Oh, I wanted to touch on the thing that drove me the most nuts, and caused me to groan out more “oh, come ons” than anything else. While all of this is going on we have to listen to Will constantly waxing philosophical with the most lugubrious collection of angst driven desiderata you ever going to encounter. The narration is done in such a serious and solemn tone that it is unbearable. I found a couple quotes from a site online (as I was not going to rewatch the film to get one myself) whose author shared my feelings about Will “Nietzsche’s” incessant and dismal introspections. Over and over we treated to moribund rubbish like this:

You know what we do? We let moments pass, opportunities pass, our lives pass.

We’re always at our most monstrous when we ignore our humanity.
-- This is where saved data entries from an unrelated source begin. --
Relaxed structures: BaNb2O6

In BaNb2O6, one Nb atom in 8 was replaced by Re or Pb. All runs used one cell of 36 atoms, in which the atoms and the lattice relaxed.

Re substituting for Nb in BaNb2O6 (Pbam), 1 in 8, spin-polarized, relaxed in r2SCAN:
36
Lattice="-3.8983 6.1064 -0.03 -3.8984 -6.1064 0.0065 -0.0315 -0.032 10.4596" pbc="T T T"
Ba -3.9 -6.067 0.101
Ba -3.898 0.039 0.083
O -5.849 1.92 0.361
O -1.95 1.873 0.355
Nb -5.852 -2.78 1.568
Nb -1.954 -2.693 1.639
O -3.916 -2.526 1.602
O -3.891 3.58 1.584
O -5.854 -0.693 2.003
O -1.955 -0.716 2.029
O -1.959 2.281 3.124
O -5.857 2.325 3.159
O -3.95 -5.619 3.645
Nb -5.858 0.273 3.623
O -3.869 0.487 3.627
Re -1.96 0.295 3.738
O -1.964 -1.252 4.756
O -5.862 -1.214 4.765
Ba -3.922 -3.081 5.243
Ba -3.906 3.026 5.225
O -1.966 1.132 5.6
O -5.864 1.182 5.615
O -3.922 -0.581 6.75
O -3.915 5.526 6.732
Nb -5.868 -0.289 6.802
Nb -1.97 -0.351 6.853
O -5.869 -2.373 7.241
O -1.971 -2.355 7.283
O -5.873 0.66 8.402
O -1.974 0.669 8.395
O -3.923 -3.625 8.837
O -3.926 2.482 8.818
Nb -5.874 2.756 8.904
Nb -1.976 2.771 8.855
O -5.878 -1.87 10.029
O -1.979 -1.845 10.06

Re substituting for Nb in BaNb2O6 (Pbam), 1 in 8, spin-polarized, relaxed in PBEsol (doubtful):
36
Lattice="-3.8936 6.0501 -0.0513 -3.8938 -6.0501 0.0279 -0.0313 -0.0685 10.3814" pbc="T T T"
Ba -3.89 0.043 0.022
Ba -3.898 -6.007 0.061
O -1.948 1.852 0.327
O -5.842 1.884 0.36
Nb -5.845 -2.694 1.531
Nb -1.952 -2.663 1.618
O -3.894 3.57 1.647
O -3.904 -2.481 1.687
O -1.953 -0.651 2.021
O -5.847 -0.64 1.965
O -1.956 2.187 3.024
O -5.85 2.269 3.131
Nb -5.851 0.292 3.61
O -3.96 -5.669 3.695
Re -1.958 0.327 3.686
O -3.85 0.381 3.656
O -1.961 -1.263 4.779
O -5.855 -1.241 4.774
Ba -3.904 3.013 5.136
Ba -3.914 -3.037 5.176
O -1.963 1.128 5.511
O -5.857 1.168 5.565
O -3.917 -0.596 6.731
Nb -1.967 -0.419 6.745
Nb -5.861 -0.341 6.722
O -3.911 5.454 6.692
O -5.862 -2.391 7.19
O -1.969 -2.385 7.225
O -5.866 0.631 8.347
O -1.972 0.649 8.3
O -3.916 -3.61 8.803
O -3.925 2.44 8.764
Nb -5.867 2.668 8.817
Nb -1.973 2.67 8.768
O -5.871 -1.885 9.989
O -1.977 -1.866 10.026

Re substituting for Nb in BaNb2O6 (Pbam), 1 in 8, spin-polarized, relaxed in r2SCAN+rVV10:
36
Lattice="-3.8925 6.0968 -0.0344 -3.8926 -6.0968 0.011 -0.0312 -0.0398 10.3599" pbc="T T T"
Ba -3.896 -6.059 0.094
Ba -3.89 0.038 0.072
O -5.84 1.916 0.368
O -1.947 1.874 0.36
Nb -5.844 -2.759 1.562
Nb -1.951 -2.677 1.63
O -3.909 -2.507 1.621
O -3.886 3.59 1.599
O -5.845 -0.676 1.961
O -1.952 -0.691 1.984
O -5.848 2.329 3.149
O -1.956 2.289 3.115
O -3.944 -5.601 3.605
Nb -5.85 0.286 3.583
O -3.863 0.496 3.583
Re -1.957 0.305 3.694
O -1.96 -1.252 4.699
O -5.853 -1.213 4.713
Ba -3.917 -3.079 5.188
Ba -3.899 3.017 5.165
O -1.963 1.128 5.56
O -5.856 1.177 5.573
O -3.916 -0.597 6.699
Nb -5.859 -0.308 6.74
O -3.91 5.5 6.676
Nb -1.967 -0.367 6.791
O -5.86 -2.387 7.154
O -1.968 -2.373 7.193
O -5.864 0.637 8.347
O -1.971 0.645 8.341
O -3.917 -3.642 8.736
O -3.92 2.455 8.713
Nb -5.865 2.727 8.805
Nb -1.973 2.743 8.761
O -5.869 -1.878 9.93
O -1.976 -1.858 9.96

Re substituting for Nb in BaNb2O6 (Pbam), 1 in 8, spin-polarized, relaxed in HSE06:
36
Lattice="-3.8779 6.0779 -0.0257 -3.878 -6.0779 0.0023 -0.0316 -0.0244 10.5085" pbc="T T T"
Ba -3.878 -6.041 0.118
Ba -3.879 0.037 0.104
O -1.94 1.858 0.344
O -5.818 1.908 0.351
Nb -5.822 -2.786 1.561
Nb -1.944 -2.69 1.637
O -3.898 -2.527 1.578
O -3.868 3.551 1.564
O -5.823 -0.709 2.044
O -1.945 -0.739 2.064
O -1.948 2.25 3.105
O -5.826 2.302 3.144
Nb -5.828 0.258 3.648
O -3.924 -5.602 3.667
O -3.854 0.475 3.653
Re -1.95 0.283 3.769
O -5.831 -1.208 4.797
O -1.953 -1.248 4.791
Ba -3.901 -3.06 5.277
Ba -3.886 3.018 5.263
O -1.956 1.136 5.613
O -5.834 1.184 5.625
O -3.896 5.519 6.75
O -3.901 -0.559 6.764
Nb -5.838 -0.267 6.824
Nb -1.96 -0.331 6.878
O -5.839 -2.336 7.303
O -1.961 -2.315 7.349
O -5.842 0.684 8.403
O -1.964 0.692 8.399
O -3.904 -3.589 8.895
O -3.906 2.489 8.881
Nb -1.966 2.781 8.909
Nb -5.844 2.766 8.963
O -5.847 -1.851 10.085
O -1.969 -1.824 10.116

Pb substituting for Nb in BaNb2O6 (Pbam), 1 in 8, relaxed in r2SCAN:
36
Lattice="-3.9352 6.1551 -0.0045 -3.9352 -6.1551 -0.0192 -0.0317 0.0127 10.53" pbc="T T T"
Ba -3.928 -0.01 -0.01
Ba -0.007 -0.01 0.002
O -5.904 1.882 0.367
O -1.969 1.879 0.404
O -3.946 -2.565 1.492
O -3.934 3.59 1.5
Nb -5.908 -2.78 1.556
Nb -1.972 -2.779 1.589
O -1.973 -0.782 1.87
O -5.909 -0.762 2.051
O -5.912 2.448 3.19
O -1.977 2.53 3.238
O -3.84 -5.496 3.573
O -4.052 0.659 3.579
Nb -5.914 0.273 3.665
Pb -1.979 0.328 3.66
O -5.918 -1.19 4.867
O -1.983 -1.278 5.014
Ba -3.942 -3.082 5.277
Ba -3.96 3.074 5.284
O -5.92 1.19 5.67
O -1.985 1.198 5.758
Nb -5.923 -0.28 6.854
Nb -1.988 -0.326 6.883
O -3.969 -0.55 6.957
O -3.943 5.605 6.964
O -5.925 -2.369 7.303
O -1.99 -2.386 7.329
O -5.928 0.721 8.453
O -1.993 0.735 8.484
O -3.965 -3.631 8.895
O -3.959 2.524 8.902
Nb -5.93 2.79 8.938
Nb -1.994 2.796 8.923
O -5.933 -1.867 10.062
O -1.998 -1.866 10.051

Pb substituting for Nb in BaNb2O6 (Pbam), 1 in 8, relaxed in PBEsol:
36
Lattice="-3.9247 6.0992 -0.0046 -3.9246 -6.0992 -0.0191 -0.0316 0.0125 10.4981" pbc="T T T"
O -5.888 1.847 0.358
O -1.964 1.857 0.395
Nb -5.892 -2.733 1.545
O -3.933 -2.535 1.473
O -3.925 3.564 1.48
Nb -1.967 -2.743 1.565
O -1.968 -0.748 1.837
O -5.893 -0.737 2.047
O -5.897 2.433 3.176
O -1.972 2.533 3.236
O -3.829 -5.415 3.586
O -4.042 0.685 3.593
Nb -5.898 0.295 3.664
Pb -1.973 0.326 3.651
O -5.902 -1.186 4.858
O -1.977 -1.292 5
Ba -3.935 -3.059 5.265
Ba -3.946 3.04 5.272
O -5.904 1.193 5.651
O -1.98 1.191 5.748
Nb -5.908 -0.297 6.822
O -3.959 -0.56 6.929
Nb -1.983 -0.34 6.866
O -3.932 5.539 6.937
O -5.909 -2.36 7.278
O -1.984 -2.379 7.301
O -5.912 0.702 8.429
O -1.988 0.712 8.471
O -3.955 -3.608 8.877
O -3.948 2.491 8.884
Nb -5.914 2.74 8.915
Nb -1.989 2.757 8.911
O -5.917 -1.831 10.036
O -1.993 -1.845 10.025
Ba -3.945 0 10.479
Ba -0.043 0 10.491

Pb substituting for Nb in BaNb2O6 (Pbam), 1 in 8, relaxed in r2SCAN+rVV10:
36
Lattice="-3.9274 6.1592 0.0031 -3.9273 -6.1592 -0.0267 -0.0313 0.0258 10.4065" pbc="T T T"
Ba -3.922 -0.01 -0.003
Ba -3.932 6.149 0.012
O -5.892 1.885 0.382
O -1.965 1.883 0.416
Nb -5.896 -2.765 1.543
O -3.937 -2.551 1.489
O -3.927 3.608 1.504
Nb -1.968 -2.765 1.575
O -1.969 -0.77 1.834
O -5.897 -0.752 2.004
O -5.901 2.472 3.191
O -1.973 2.558 3.238
O -3.833 -5.473 3.46
O -4.043 0.686 3.474
Nb -5.902 0.302 3.614
Pb -1.975 0.356 3.609
O -5.906 -1.174 4.8
O -1.979 -1.26 4.941
Ba -3.934 -3.074 5.217
Ba -3.953 3.085 5.232
O -5.908 1.189 5.605
O -1.981 1.201 5.702
Nb -5.912 -0.293 6.783
Nb -1.984 -0.336 6.815
O -3.961 -0.561 6.907
O -3.936 5.598 6.922
O -5.913 -2.376 7.188
O -1.985 -2.397 7.213
O -5.916 0.72 8.376
O -1.989 0.732 8.411
O -3.957 -3.64 8.763
O -3.951 2.519 8.778
Nb -5.918 2.785 8.832
Nb -1.99 2.791 8.819
O -5.921 -1.861 9.93
O -1.994 -1.862 9.921

Pb substituting for Nb in BaNb2O6 (Pbam), 1 in 8, relaxed in HSE06:
36
Lattice="-3.9172 6.1169 -0.008 -3.9172 -6.1169 -0.0156 -0.0319 0.0065 10.5923" pbc="T T T"
Ba -3.907 -0.012 -0.003
Ba -0.011 -0.012 0.008
O -5.877 1.867 0.35
O -1.96 1.868 0.385
O -3.929 -2.563 1.479
O -3.915 3.554 1.483
Nb -5.881 -2.773 1.561
Nb -1.963 -2.775 1.591
O -1.964 -0.797 1.909
O -5.882 -0.779 2.097
O -5.885 2.411 3.168
O -1.968 2.48 3.212
O -3.825 -5.498 3.637
O -4.032 0.619 3.641
Nb -5.887 0.25 3.705
Pb -1.97 0.303 3.693
O -5.891 -1.195 4.913
O -1.974 -1.278 5.057
Ba -3.923 -3.066 5.302
Ba -3.943 3.051 5.305
O -5.893 1.184 5.691
O -1.976 1.194 5.778
Nb -5.897 -0.266 6.883
Nb -1.979 -0.305 6.911
O -3.95 -0.529 6.976
O -3.926 5.588 6.98
O -1.981 -2.351 7.407
O -5.898 -2.335 7.384
O -5.901 0.735 8.467
O -1.984 0.745 8.504
O -3.948 -3.598 8.968
O -3.941 2.519 8.972
Nb -5.903 2.787 8.997
Nb -1.986 2.792 8.987
O -5.906 -1.851 10.136
O -1.989 -1.853 10.123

Oh, that is deep stuff man. This drivel goes on and on and is no consolation for the fact that the film is well over halfway over before we even get some fleeting glimpses of a werewolf. Maybe the filmmakers were thinking “oh, don’t show the monster too soon, that is bad filmmaking” or some such crap they read on the Internet on some site about “how to make a monster movie”. I would much rather have seen a werewolf right off the bat as disappointing as they ultimately were) than to listen to senior high school graduate Will “Heidegger” piss and moan about how unfair his life is and how much he knows about human nature at 18 years old. Not to say 18 can’t know all about life. They seem to from what they say all over the net, but I just did not like this character, his girlfriend or the villains or anything about this movie, including the slow, depressing pop-rock songs and terrible special effects. I may rewatch the original The Howling here this weekend and try to reclaim my lost 90 minutes of life.